Being in open water, especially in a choppy sea with waves coming in from one side will add to this sense of fear and trepidation and there is a tendency to swim with your head out of the water, which will increase the drag on the body, increasing energy usage and slowing you down.


Even if you aren’t reaching panic stations, there is a tendency to allow your breathing to dictate your rhythm, such that one arm is used less efficiently than the other, reducing your power output and potentially risking serious overuse injury to your neck and shoulder.

How to avoid this

Knowledge is a powerful thing, and understanding what causes panic is key to reducing its effects and training more effective breathing techniques. Firstly, the panic feeling is caused by a feeling of pressure in your lungs which tells your body that you need to breath, and the longer this goes on, the higher the intensity of the feeling.

However, and this is really important. This is not your body telling you that you need more oxygen, it is your body telling you that it is full of carbon dioxide. It’s not your body saying breath IN, it’s your body telling you it needs to breathe OUT!

Why is this important? Simple, the key step is to realise that your body’s ability to take on oxygen is heavily affected by how empty your lungs are before you breathe in, and, as we tend to hold our breaths instinctively underwater, we are just making this more difficult for ourselves as we try and breath in and out in that fraction of a second that our mouths stick out of the water on each stroke.
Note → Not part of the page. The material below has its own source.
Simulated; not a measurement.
{"formula": "Ni2IrZn8", "space_group": "Cmmm", "property": "plasma frequency and Fermi velocity", "method": {"name": "r²SCAN", "program": "The DFT code and BoltzTraP2 26.3.1", "known_error": "In our tests on 28 metals, its plasma frequencies missed the measured ones by 13% in the median and were mostly too high, most of all in the magnets Fe and FeSn, at 1.7 and 2.6 times the measured."}, "notes": ["BoltzTraP2 interpolated the bands from 1539 irreducible k-points. The sums over the Fermi surface are at 300 K, without spin–orbit coupling. The plasma frequency is Drude's, unscreened. All electrons are taken to have one mean free path λ, which isn't calculated. Correlations that make electrons heavier are left out."], "structure": {"cell": {"a": 7.619, "b": 9.808, "c": 4.021}, "sites": [["Ni", "4i", 0, 0.1212, 0], ["Ir", "2c", 0.5, 0, 0.5], ["Zn", "4h", 0.1633, 0, 0.5], ["Zn", "4j", 0, 0.2447, 0.5], ["Zn", "8p", 0.1706, 0.3656, 0]], "relaxed_in": "r²SCAN", "starting_structure": "a calculated one from the Alexandria database"}, "values": {"plasma_frequency_eV": 5.54, "rms_fermi_velocity_1e5_m_per_s": 6.38, "resistivity_times_mean_free_path_1e-16_ohm_m2": 10.7, "lowest_plasma_frequency_eV": 5.21, "highest_plasma_frequency_eV": 6.11, "resistivity_times_mean_free_path_along_best_axis_1e-16_ohm_m2": 9.04, "resistivity_times_mean_free_path_along_worst_axis_1e-16_ohm_m2": 12.0}, "ground_state": {"method": "r²SCAN", "program": "dft", "energy_above_hull_meV_per_atom": 70, "magnetic_order": "none"}, "notes_on_the_results": {"notes": ["The plasma frequency is 6.11 eV along c, 5.26 along b and 5.21 along a, with a root mean square of 5.54. On their own k-mesh, these sums have 0.39 states per eV and atom at the Fermi level.", "The resistivity times λ is 9.04 × 10⁻¹⁶ Ω m² along c, 11.6 along b and 12.0 along a, with a harmonic mean of 10.7."]}, "run_times": {"this_property": ["r²SCAN single point with band energies, 7 runs (11 atoms, 288 k-points): from 12 s (bands at 90 k-points) to 40 s (bands at 1,539 k-points) on 16 vCPUs (Intel Xeon), summing to 2.6 min.", "BoltzTraP2, band interpolation and Boltzmann transport, 4 runs (11 atoms, 7 bands): from 8 s (90 irreducible k-points) to 17 s (1,539 irreducible k-points) on 4 vCPUs (Intel Xeon), summing to 43 s.", "Together these used 44 vCPU-minutes."]}}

By training yourself to breath out consistently when the head is underwater, we can overcome the panic caused by hold our breath and ensure that our lungs have the maximum capacity to suck in air.

In terms of timing, you will feel more comfortable that the in breath can be short and sharp, and therefore focus on the timing of your stroke dictating when you breathe, keeping your head underwater longer, and reducing the tendency for one arm to drop when taking a breath.

Bilateral freestyle breathing.

Most swimmers have a preference for breathing on one side and build a rhythm or one breath per stroke. In open water and endurance, this isn’t efficient. You spend more time with your head out of the water and run the risk of not being able to breathe comfortably if waves are coming in from your favoured side.

Triathletes tend to favour bilateral breathing which calls for alternate breathing ( left one the first stroke, right on the half stroke after), which alters your timing, but lets you spend more time underwater. In any event, you should spend some of your training breathing on the other side, as this will stop you putting too much work through one side, let you avoid injury and help you cope in rougher water.